Using these two results for the above equation, we'll get:
$
   \Rightarrow 2(a + b) = - 4, \\
   \Rightarrow a + b = - 2. \\
$
$
   \Rightarrow {a^2}{b^2} = 9 \\
   \Rightarrow ab = \pm 3. \\
$
Case $1$: $ab = 3,$
We know that, ${(a - b)^2} = {(a + b)^2} - 4ab.$ Using this, we’ll get:
$ \Rightarrow {(a - b)^2} = {( - 2)^2} - 4(3),$
$ \Rightarrow {(a - b)^2} = - 8$ which is not possible. Thus, $ab \ne 3.$
Case $2$: $ab = - 3,$
$
   \Rightarrow {(a - b)^2} = {(a + b)^2} - 4ab. \\
   \Rightarrow {(a - b)^2} = {( - 2)^2} - 4( - 3), \\
   \Rightarrow {(a - b)^2} = 16, \\
   \Rightarrow a - b = \pm 4 \\
$
So, we have $a + b = - 2,a - b = \pm 4.$ We will have two cases.

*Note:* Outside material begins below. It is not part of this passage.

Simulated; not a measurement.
{"formula": "Ni3CdN", "space_group": "Pm-3m", "property": "phonon-limited electrical resistivity", "method": {"name": "Harmonic phonons and their coupling to the electrons by linear response in r²SCAN, without spin–orbit coupling, and then the Boltzmann equation, whose result our own script scales to the converged plasma energy", "program": "dft", "known_error": "In our tests it gave 0.35 to 1.6 times the measured resistivities of 37 compounds, and typically 0.85 times."}, "notes": ["The mesh of phonons stands for a supercell 13 Å wide. The electrons' smearing of 0.4 eV, with which the phonons were calculated, can hide a weak charge-density wave. For the sums over the Fermi surface, the phonons and their coupling were interpolated onto a much denser mesh.", "The wire is a square one along an edge of the cubic cell, whose walls scatter every electron diffusely. Wires in other directions may differ: in our two tests on cubic metals, they gave up to 7% more in NiAl, and about twice as much in ReO₃.", "In our tests on 20 superconductors, λ in r²SCAN was typically 1.5 times the value inferred from experiment."], "caution": "Some of these results are doubtful; see the notes after them.", "values": {"resistivity_300K_microohm_cm": 40, "resistivity_rise_300K_percent_per_K": 0.37, "resistivity_77K_microohm_cm": 6.7, "resistivity_of_8nm_wire_along_best_of_three_axes_300K_microohm_cm": 61, "current_weighted_mean_free_path_300K_nm": 6.7, "drude_lifetime_300K_fs": 9.9, "electronic_thermal_conductivity_by_wiedemann_franz_300K_W_per_m_K": 18, "plasma_energy_eV": 3.5, "root_mean_square_fermi_speed_1e6_m_per_s": 0.33, "states_of_both_spins_at_fermi_level_per_eV_per_atom": 0.48, "electron_phonon_coupling_lambda": 0.76, "transport_electron_phonon_coupling": 0.64, "phonon_energy_below_which_half_of_the_transport_coupling_lies_meV": 14, "phonon_energy_below_which_half_of_the_resistivity_at_77K_lies_meV": 10}, "structure": {"cell": {"a": 3.817}, "sites": [["Ni", "3c", 0, 0.5, 0.5], ["Cd", "1a", 0, 0, 0], ["N", "1b", 0.5, 0.5, 0.5]], "relaxed_in": "r²SCAN", "starting_structure": "a measured one from the Crystallography Open Database"}, "ground_state": {"method": "r²SCAN", "program": "dft", "energy_above_hull_meV_per_atom": 0, "magnetic_order": "none"}, "notes_on_the_results": {"notes": ["In μΩ cm, the resistivity is 1207 times the transport coupling, λ_tr, over the square of the plasma energy in eV, times 0.93 for how fully 300 K excites the phonons, and times 0.68 for the rest: the current favours the states that scatter least, and the bands change within kT of the Fermi level. The rise with temperature and the value at 77 K are by Ziman's formula, which at 77 K lay 10 to 80% above the full Boltzmann equation in our tests.", "The mean free path isn't scaled to the converged plasma energy, and its convergence with the mesh for the Fermi surface wasn't checked. With an eighth of the points on the mesh for the Fermi surface, the resistivity comes out within 1%, and the wire's differs by 1%. The full mesh's density of states is within 3% of the converged one. The phonons' own mesh wasn't refined."]}, "run_times": {"this_property": ["r²SCAN single point, 2 runs (5 atoms): 5 s (256 k-points) and 10 s (1,458 k-points) on 4 vCPUs (Intel Xeon).", "r²SCAN relaxation (5 atoms, 686 k-points, 4 steps): 8 s on 4 vCPUs (Intel Xeon).", "r²SCAN DFPT electron–phonon coupling with its ground state, Boltzmann resistivity and Eliashberg equations (5 atoms, 864 k-points, 32-point q-mesh, 16,384-point fine k- and q-mesh): 18 min on 16 vCPUs (Intel Xeon).", "Together these used 4.9 vCPU-hours."]}}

On adding these two equations, we’ll get:
$ \Rightarrow 2a = 2$ or $2a = - 6$
$ \Rightarrow a = 1$ or $a = - 3.$
Putting the value of $a$ in $a + b = - 2,$ we’ll get:
$b = - 3$ or $b = 1$
Thus the roots of the equation are $ - 3, - 3,1$ and $1.$

Note: For any ${n^{th}}$degree polynomial, $a{x^n} + b{x^{n - 1}} + c{x^{n - 2}} + d{x^{n - 3}} + ....... = 0$:
Sum of roots $ = - \dfrac{b}{a}$,
Sum of roots taking two at a time $ = \dfrac{c}{a}$,
Sum of roots taking three at a time $ = - \dfrac{d}{a}$, and so on.